The family’s attorney has said this case is “intended to have an impact beyond a single family or school.”
On Wednesday, the Transgender Legal Defense and Education Fund announced that it had filed a complaint with the Colorado Civil Rights Division against Eagleside Elementary School and the Fountain-Fort Carson School District on behalf of Coy Mathis, a transgender first-grader who, up until December, was using the girls’ restroom at school. Coy was born with male genitalia, but according to her mother Kathryn Mathis “has identified as female since she could express herself.” Kathryn told CNN that she and her husband were “shocked” when they received a phone call in December to inform them that Coy could, “use the boys’ bathroom, gender-neutral faculty bathrooms or the nurse’s bathroom, but not the girls’ facilities.” She said, “We were very confused because everything was going so well, and they had been so accepting, and all of a sudden it changed and it was very confusing and very upsetting because we knew that, by doing that, [Coy] was going to go back to being unhappy. It was going to set her up for a lot of bad things.”
All throughout Coy’s kindergarten year she had identified as a girl and used the girls’ bathroom with “no problems and no complaints from anyone at the school.” In fact, both her state-issued ID and her passport list her as female. The school district however does not. The districts attorney, W. Kelly Dude said in a statement,
[The district] took into account not only Coy, but other students in the building, their parents and the future impact a boy with male genitals using a girls’ bathroom would have as Coy grew older. However, I’m certain you can appreciate that, as Coy grows older and his male genitals develop along with the rest of his body, at least some parents and students are likely to become uncomfortable with his continued use of the girls’ restroom … The district firmly believes it has acted reasonably and fairly with respect to this issue. However, the district believes the appropriate and proper forum for discussing the issues identified in the charge is through the Division of Civil Rights process. The district is preparing a response to the charge which it will submit to the division. Therefore, the district will not comment further on this matter out of respect for the process which the parents have initiated.
Dude also points out that the Fountain-Fort Carson School District has not violated the Colorado Anti-Discrimination Act. He said, “Coy attends class as all other students, is permitted to wear girls’ clothes and is referred to as the parents have requested.” He also adds that there is currently no legislation in the state of Colorado that requires public schools to allow transgender students “to use restrooms intended for the gender with which they identify.”

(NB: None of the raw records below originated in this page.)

At the scalar-relativistic r²SCAN level, the Zn–Y pair (neutral atoms, isolated) (putative electronic ground state) shows an energy of the next electron configuration found above the lowest at 2.2 Å separation of 0.52 eV, an energy of the next electron configuration found above the lowest at 2.4 Å separation of 0.43 eV, an energy of the next electron configuration found above the lowest at 2.6 Å separation of 0.08 eV and an energy of the next electron configuration found above the lowest at 2.8 Å separation of 0.08 eV.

[rev-vdW-DF2] carbon interstitial in the subsurface region of Mo3Si(110) (Si-terminated), 1.5 C/nm², most stable site at depth ≤ 2.15 Å (remark: this method missed its lab check on pure metals): E_abs(C) relative to gas-phase CH4 minus 2 H2 (negative = energetically favorable) = 2.45 eV, energy relative to adsorbed C = 0.06 eV
[BEEF-vdW on rescaled rev-vdW-DF2 geometries] interstitial sulfur just below the silicon-terminated (112) surface of tetragonal MoSi2, 1.2 S/nm², most stable site at depth ≤ 2.15 Å (remark: the same calculation in rev-vdW-DF2 missed its lab check on pure metals; metastable, as a structure with a displaced host atom lies over 1 eV lower): E_abs(S) relative to gas-phase H2S minus H2 (negative = energetically favorable) = 3.97 eV, energy relative to adsorbed S = 5.22 eV
[RPBE on rescaled rev-vdW-DF2 geometries] subsurface interstitial H under the Ni-terminated δ-Ni2Si(100) surface, axes b < a < c, 1.9 H atoms/nm², most stable site 2.15 to 4.3 Å deep (remark: the same calculation in rev-vdW-DF2 missed its lab check on pure metals; the clean slab may be magnetic): hydrogen absorption energy E_abs referenced to gas-phase 1/2 H2 (negative values are exothermic) = 0.96 eV
[RPBE on rescaled rev-vdW-DF2 geometries] interstitial N atom beneath the Rh(100) surface, 1.7 × 10¹⁴ N atoms/cm², most stable position in the 2.15–4.3 Å depth range (remark: the same calculation in rev-vdW-DF2 missed its lab check on pure metals): incorporation energy of N with μ_N = E(NH3) − 3/2 E(H2) (gas-phase molecules, negative when exothermic) = 2.80 eV, energy relative to adsorbed N = 2.09 eV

Task: estimate the r²SCAN result for Ag₂Cr₂RhS₆ in C2/m.
Answer: plasma frequency 0.45 eV, rms Fermi velocity 1.12 ×10⁵ m/s, resistivity times mean free path 292 ×10⁻¹⁶ Ω m², lowest plasma frequency 0.40 eV, highest plasma frequency 0.52 eV and resistivity times mean free path along best axis 226 ×10⁻¹⁶ Ω m²

Task: estimate the r²SCAN result for Sc8Hf in I4/mmm.
Answer: plasma frequency 1.87 eV, rms Fermi velocity 1.63 ×10⁵ m/s, resistivity times mean free path 26.1 ×10⁻¹⁶ Ω m², lowest plasma frequency 1.54 eV, highest plasma frequency 2.39 eV and resistivity times mean free path along best axis 16.2 ×10⁻¹⁶ Ω m²

Task: estimate the r²SCAN result for Y₂Pt₃ZnGa₄ in P4̄m2.
Answer: plasma frequency 5.05 eV, rms Fermi velocity 5.87 ×10⁵ m/s, resistivity times mean free path 12.1 ×10⁻¹⁶ Ω m², lowest plasma frequency 2.92 eV, highest plasma frequency 5.83 eV and resistivity times mean free path along best axis 9.20 ×10⁻¹⁶ Ω m²

Task: estimate the r²SCAN result for AgAl3(BO3)4 in R32.
Answer: plasma frequency 0.57 eV, rms Fermi velocity 1.12 ×10⁵ m/s, resistivity times mean free path 189 ×10⁻¹⁶ Ω m², lowest plasma frequency 0.43 eV, highest plasma frequency 0.77 eV and resistivity times mean free path along best axis 107 ×10⁻¹⁶ Ω m²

The Mathis’ have pulled Coy out of Eagleside and are currently homeschooling her. They were concerned about the attention this would bring and worried that it would make her a target for bullying. Kathryn said, “In the end, we just want what is the best for Coy. We want her to be able to go back to school and be treated equally without discrimination and harassment.” According to Michael Silverman, the attorney from the Transgender Legal Defense and Education Fund who is representing Coy, this will be the first case that challenges a “restroom restriction” under Colorado’s anti-discrimination act.